[Vm-dev] primitiveDigitCompare is slow (was: Re: [squeak-dev] The Inbox: Kernel-dtl.1015.mcz)

Fri Apr 15 00:09:08 UTC 2016

I don't know if the apparent slowdown in newer VMs is significant.
It might be that some inefficiences have crept in to the primitive
calling, but it may just be differences in the compilers or compiler
optimization settings that were used when they were compiled.
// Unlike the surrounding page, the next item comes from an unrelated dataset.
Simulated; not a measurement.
{"formula": "ZnO", "crystal": "ZnO", "space_group": "P6_3mc", "property": "how much a point defect lowers the lattice thermal conductivity", "of": {"defect": "Al on Zn's site", "site": "2b (0.3333, 0.6667, -0.0003)", "charge": 1, "unpaired_electrons": 0, "guest's_distance_from_that_site_in_r²SCAN_Å": 0.0, "masses_amu": {"Al": 27.0, "Zn": 65.4}, "1e20_per_cm3_as_percent_of_the_atoms": 0.12}, "series": ["Defects on Zn's site in ZnO, at a charge of +1, as scatterers of heat", "Al on Zn's site in ZnO, at each charge, as a scatterer of heat", "Al on Zn's site in different crystals, at a charge of +1, as a scatterer of heat"], "method": {"programs": "VASP 6.6.1 for the forces, phono3py 4.13 for three-phonon scattering and the Boltzmann equation, FourPhonon 1.3 for four-phonon scattering, and our own scripts for isotope scattering (by Tamura's formula), relaxations, force constants and T-matrix", "steps": ["The defect's spin and starting structure were taken from a separate search of ours in VASP, among several structures. By that search's energies in r²SCAN, set against HSE06's band edges, this is its stable charge for Fermi levels from 0 to 2.51 eV above the valence-band top, in a gap of 2.54 eV.", "It was relaxed in r²SCAN in supercells of 72 and 192 sites, and from r²SCAN's structure in HSE06 and in PBEsol in 72, each at that method's own lattice constants, in a uniform background charge. Since one k-point can distort a defect in the small supercell, r²SCAN relaxed it there with 3 symmetric ones, and the force that one alone then leaves was taken out of the other two methods' relaxations. Its distances and stretching constants are given for the large supercell in r²SCAN, and for the small one in the other two.", "In each of those, force constants were calculated for the guest and its first neighbours, and for any far-moved or spin-bearing atoms and their neighbours, by moves of ±0.02 Å, with symmetry used for equivalent atoms. In r²SCAN's small supercell that was done for the nearest 18 atoms, out to about the second neighbours, and every method takes the outer ones' part from there. HSE06 and PBEsol take the change from the small supercell to the large one from r²SCAN. Further out, to about 9 Å, the change in the force constants comes from the defect's strain and the pure crystal's third-order constants.", "Each phonon's rate of scattering is the T-matrix's, which holds to all orders for one defect in an endless crystal (after Mingo and others, 2010). It's averaged over the defect's orientations, multiplied by the concentration, and added to the phonon's other rates. Mass and bonds interfere, so their separate parts don't add up to the whole. For long waves the rate goes as the square of the frequency times the density of states. A resonance here is a peak at which the rate is at least five times that law's, and at least twice what the first Born approximation's trend would give. Only the highest peak is tested, and one whose rate is far below the most that a resonant mode can scatter isn't counted. That rule is rough. In a test on about 400 of the weaker peaks that pass it, nine in ten had a channel whose phase shift passes π/2, as a resonant mode's does. But so did most of those that fall just short, so where no clear resonance is found there may still be a resonant mode. A verdict at a band's edge can also depend on our grid of frequencies.", "The pure crystal was relaxed in each method, at 0 K and with no thermal expansion. HSE06's was relaxed in r²SCAN with the hybrid's change in the forces and stress added, as found in a supercell of 72 atoms.", "Its harmonic force constants come from moving each atom by ±0.02 Å, in r²SCAN in a supercell of 192 atoms. HSE06's and PBEsol's are those, plus the method's own difference from r²SCAN in 72 atoms. Each supercell has one k-point, away from Γ, and a cutoff of 420 eV. The dipoles' long-range part has VASP's Born charges in PBEsol, and the electronic permittivity in r²SCAN from our DFT code. It's multiplied by 1.09 in HSE06 and 0.88 in PBEsol, as fitted to their distant force constants.", "Its third- and fourth-order constants were fitted to the forces in small, randomly shaken supercells, in 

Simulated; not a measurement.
{"material": "amorphous La₁O₁.₀₉N₀.₂₇ on 4H-SiC", "family": "amorphous insulators on GaN and silicon carbide", "design": {"channel": "4H-SiC", "host": "La", "guest": null, "share": 0.5, "nitrogen": 0.2}, "what": "one periodic stack of partly crystallised La₁O₁.₀₉N₀.₂₇ and 4H-SiC(0001), with two interfaces", "formula": "La36C120H24N12O48Si120", "method": "Quenched from the melt with the learned potential PET-MAD, and partly relaxed in r²SCAN with the channel's inner planes held. The barriers use this stack's line-up, HSE06 edges for the channel, and dielectric-dependent PBE0 edges for the vibrating glass. The channel is two mirrored halves, whose backs are capped with hydrogen and face each other across a gap.", "check_against_measurements": {"summary": "Barriers for holes were compared with 18 photoemission values from three groups, mostly of simple oxides on GaN. A change of insulator within one group's values was 0.63 eV off, against 1.03 eV for predicting no change, but among the metal oxides alone it was hardly better than predicting no change. Barriers for electrons failed the same check (1.6 eV off, no better than no change), and oxynitrides, the interface's own dipole and the other properties are unchecked.", "properties": {"barrier for holes": {"bar": "missed, with an error in a change of 0.63 eV, where 0.5 was allowed and predicting no change gives 1.03", "least_change_taken_as_resolved": "0.65 eV"}}, "failed": {"barrier for electrons": "an error in a change of 1.63 eV, against a bar of 0.50 and 1.60 for predicting no change"}}, "known_limit": "Against 12 measured cases on GaN and SiC, ten of this method's conduction edges were within about 0.8 eV, as often high as low. MgO's was about 3 eV too low, and that of an oxide of Al and Ti 1.5 eV too high. So a change in the barrier for electrons between insulators was no better than predicting none.", "caveats": ["By our own rule, a cell is partly crystallised if its cations' strongest Bragg peak is over half a perfect crystal's. Glassy ones have 0.15 to 0.4 of it, and some lie between.", "The hybrid's gaps of these glasses can miss those of real films by about 2 eV either way. Silica's is 9.9 eV against a measured 8.9 (Afanas'ev and Stesmans, 2000), and MgO's barriers on GaN are 2.3 eV for holes and 0.1 for electrons, against a measured 1.2 and 2.8 (Supardan and colleagues, 2019)."], "quench_ps": 13.8, "partly_crystallised": true, "strongest_bragg_peak_of_the_cations": 0.683, "barriers_ev": {"electrons": -0.338, "holes": 0.408}, "r2scan_gap_at_one_k_point_ev": 1.422, "largest_force_left_ev_angstrom": 0.184, "structure_from_learned_potential": {"lattice_angstrom": [[9.228, 5.328, 0.0], [-9.228, 5.328, 0.0], [0.0, 0.0, 46.632]], "sites_fractional": [["Si", 0.0065, 0.4978, 0.5871], ["Si", 0.1608, 0.8333, 0.592], ["Si", 0.999, 0.0191, 0.5838], ["Si", 0.1455, 0.3105, 0.5851], ["Si", 0.3326, 0.6671, 0.5901], ["Si", 0.3336, 0.1663, 0.5884], ["Si", 0.492, 0.4918, 0.5898], ["Si", 0.6662, 0.836, 0.5873], ["Si", 0.5028, 0.0012, 0.5896], ["Si", 0.6759, 0.3379, 0.59], ["Si", 0.8294, 0.6739, 0.5887], ["Si", 0.8549, 0.1665, 0.5847],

Overall, I would expect that primitive calling will be faster in
Cog, and primitive execution time should be reasonably similar in
any version of the VM. The differences between Cog and classic
interpreter suggest that the cost of calling a primitive (especially
a small primitive) can be relatively high.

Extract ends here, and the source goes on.